In one of my previous comments I mentioned that d47_engine_doNOTCommit_v1.patch 
has a problem where the addition of an InListResultSet to the FromList causes 
all of the SUR (Scrollable Updatable Result set) tests that use an IN-clause to 
fail. More specifically, the presence of the InListResultSet causes Derby to 
downgrade the cursor scrollability to "CONCUR_READ_ONLY". 

I was eventually able to track down the cause of this behavior: whether or not 
Derby downgrades a result set to CONCUR_READ_ONLY depends on the value returned 
by the execution time result set in the "isForUpdate()" method.  The default 
(as defined in NoPutResultSetImpl) is to return false.

In the case of the SUR tests (prior to my changes) we were getting a 
ScrollInsensitiveResultSet on top of a TableScanResultSet.  The former gets its 
"isForUpdate()" value from the latter, and the latter correctly returns "true" 
to indicate that the result set is for update and thus no downgrade is needed. 
With d47_engine_doNotCommit_v1.patch applied, though, we add an InListResultSet 
to the FromList, which ultimately gives us a JoinResultSet at execution time.  
The JoinResultSet class does not define an "isForUpdate()" method, so we just 
return the default--which is "false".  That causes the cursor concurrency to be 
downgraded to CONCUR_READ_ONLY.  

To see what would happen I forced JoinResultSet to return "true" and then there 
was an ASSERT failure because JoinResultSets are not expected to be used for 
update/delete.  The relevant code is in execute/JoinResultSet.java; in the 
"getRowLocation()" method we see the following comment:

   * A join is combining rows from two sources, so it has no
   * single row location to return; just return a null.

My guess is that, since the decision to disallow update/delete on a 
JoinResultSet was intentional, trying to code around that restriction is a bad 
idea.  Or at the very least, it would require a lot more investigation and/or 
work.

Instead of pursuing that potentially treacherous path, I was able to come up 
with some logic that checks to see if a result set is updatable at compile time 
and, if so, to skip the IN-list rewrite.  Early testing suggests that this is 
viable solution.

HOWEVER, as the list of "exceptions" to the IN-list (_v1.patch) rewrite grew, I 
started to wonder if there wasn't some other solution to DERBY-47 that would 
accomplish the same thing, minus all of the exception cases.

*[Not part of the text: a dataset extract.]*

Simulation summary

According to GFN1-xTB (tight binding), GaAl2PAs2 [I-4m2] (+2% (001) biaxial strain) has a lowest optical phonon at the zone centre (negative if imaginary) of 66.32 cm⁻¹. According to DFT-PBEsol, Rb3NbO8 [I-42m] (on the lattice of K3NbO8) has a lowest optical phonon at the zone centre (negative if imaginary) of 45.87 cm⁻¹, a mean electronic relative permittivity of 3.030, a long-wavelength refractive index (mean over directions) of 1.741 and a birefringence (extraordinary less ordinary index) of 0.007. At the DFT-PBEsol level, Cu2PdH2 [I4/mmm] shows a lowest optical phonon at the zone centre (negative if imaginary) of 109.6 cm⁻¹. At the DFT-PBEsol level, LaYO3 (lanthanum yttrium oxide) [P-3m1] (-0.5% (10-10) biaxial strain) shows a lowest optical phonon at the zone centre (negative if imaginary) of 72.82 cm⁻¹. According to PBE+D3(BJ), 2H-tungsten diselenide has a lowest optical phonon at the zone centre (negative if imaginary) of 26.56 cm⁻¹ and a mean electronic relative permittivity of 13.08. At the DFT-PBE level, a two-dimensional (2D) nanosheet of WS2 (tungsten disulfide) shows a lowest optical phonon at the zone centre (negative if imaginary) of 283.7 cm⁻¹. According to MACE-MPA-0 (machine-learned potential), InGaN2 [R3m] has a lowest optical phonon at the zone centre (negative if imaginary) of 92.11 cm⁻¹. At the PBE+D3(BJ) level, As2Te2ClI [P3m1] shows a lowest optical phonon at the zone centre (negative if imaginary) of 24.92 cm⁻¹. At the DFT-PBEsol level, SrHfP2 [R-3m] (2 GPa) shows a lowest optical phonon at the zone centre (negative if imaginary) of 113.4 cm⁻¹. According to DFT (r2SCAN), VFeBi [F-43m] has a lowest optical phonon at the zone centre (negative if imaginary) of 193.7 cm⁻¹. At the PET-MAD-S 1.6 (machine-learned potential) level, Zr4AlN3 [P63/mmc] shows a lowest optical phonon at the zone centre (negative if imaginary) of 49.72 cm⁻¹. At the PBE+D3(BJ) level, Al4TeSeS2 [P3m1] shows a lowest optical phonon at the zone centre (negative if imaginary) of 25.35 cm⁻¹. According to PET-MAD-S 1.6 (machine-learned potential), a two-dimensional (2D) nanosheet of In2SeS has a lowest optical phonon at the zone centre (negative if imaginary) of 37.00 cm⁻¹. At the SevenNet-l3i5 (machine-learned potential) level, Sn3SiC4 [P-43m] shows a lowest optical phonon at the zone centre (negative if imaginary) of 130.3 cm⁻¹. At the DFT-PBEsol level, MgZn5Se3Te3 [P3m1] ([11-20]–[0001] shear strain: +2.25%) shows a lowest optical phonon at the zone centre (negative if imaginary) of 23.34 cm⁻¹. According to PET-OMat-S (machine-learned potential), Ga3SbN4 [P-43m] has a lowest optical phonon at the zone centre (negative if imaginary) of 101.0 cm⁻¹. At the DFT-PBE level, anti-Ruddlesden-Popper Ba4Sb2O shows a lowest optical phonon at the zone centre (negative if imaginary) of -87.74 cm⁻¹. According to DFT-PBE, BaSrAl8 [Cmmm] ([100] axis strained uniaxially by -0.8%) has a lowest optical phonon at the zone centre (negative if imaginary) of 69.55 cm⁻¹. According to SevenNet-0 (machine-learned potential), YSc2Al2N5 [Immm] has a lowest optical phonon at the zone centre (negative if imaginary) of -231.3 cm⁻¹. At the Stillinger-Weber (force field) level, wurtzite CdS [P63mc] (+2% biaxial strain in the (0001) plane) shows a lowest optical phonon at the zone centre (negative if imaginary) of 95.44 cm⁻¹. According to DFT-PBEsol, AlN (aluminum nitride) has a lowest optical phonon at the zone centre (negative if imaginary) of 235.5 cm⁻¹ and a mean electronic relative permittivity of 4.564. When it is measured, the electronic permittivity is 4.6. According to PET-OMAD-S (machine-learned potential), antiperovskite Ca3PbO has a lowest optical phonon at the zone centre (negative if imaginary) of 103.6 cm⁻¹. At the SevenNet-l3i5 (machine-learned potential) level, Pb3Zr2SnO9 [Amm2] shows a lowest optical phonon at the zone centre (negative if imaginary) of -62.61 cm⁻¹. According to DFT-PBEsol, a two-dimensional (2D) nanosheet of YLuCl6 (under an in-plane biaxial strain of +1.5%) has a lowest optical phonon at the zone centre (negative if imaginary) of 52.00 cm⁻¹. At the PET-OMat-S (machine-learned potential) level, Au2Ga3AlP6 [Cm] shows a lowest optical phonon at the zone centre (negative if imaginary) of 35.83 cm⁻¹. At the DFT-PBEsol level, LaB6 [Pm-3m] (at 10 GPa) shows a lowest optical phonon at the zone centre (negative if imaginary) of 208.2 cm⁻¹. At the PBE+D3(BJ) level, InGaTe2 [P-3m1] shows a lowest optical phonon at the zone centre (negative if imaginary) of 18.80 cm⁻¹. At the DFT-PBE level, RbNaF2 [R-3m] (lattice parameters set to CsNaF2 values) shows a lowest optical phonon at the zone centre (negative if imaginary) of 42.94 cm⁻¹, a mean electronic relative permittivity of 1.960, a long-wavelength refractive index (mean over directions) of 1.400 and a birefringence (extraordinary less ordinary index) of -0.001. At the MACE-MPA-0 (machine-learned potential) level, Pb4HgS5 [I-4m2] shows a lowest optical phonon at the zone centre (negative if imaginary) of -36.41 cm⁻¹. At the PET-MAD-S 1.6 (machine-learned potential) level, OsRuAs4 [P2/m] ([001] axis strained uniaxially by -1.5%) shows a lowest optical phonon at the zone centre (negative if imaginary) of 129.5 cm⁻¹. According to DFT-PBE, In2NP [P3m1] has a lowest optical phonon at the zone centre (negative if imaginary) of 59.73 cm⁻¹. According to PET-MAD-S 1.6 (machine-learned potential), TaO2F [P4/mmm] has a lowest optical phonon at the zone centre (negative if imaginary) of -104.8 cm⁻¹.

A few days later I came across some queries involving multiple IN-list 
predicates for a single SELECT statement.  It turns out that many of those 
queries return incorrect results (duplicate rows) and/or run much more slowly 
with the _v1 patch than without.

The fact that there are so many "exceptions to the rule" combined with the 
undesirable behavior in the face of multiple IN-lists prompted me to abandon my 
initial idea of internally adding an InListResultSetNode to the user's FROM 
list (d47_engine_doNOTCommit_v1.patch).

Instead I have been working on an alternate approach to the problem.  This 
second approach, like the first, is based on a comment made by someone else on 
this issue.  This time, though, the comment in question is from James Synge and 
is as follows:

> The goal of the re-write is to avoid the source of DERBY-47,
> which is that we don't have a multi-probe index scan, only
> range index scans, and worse still, when there are parameters
> involved, the range is the entire index.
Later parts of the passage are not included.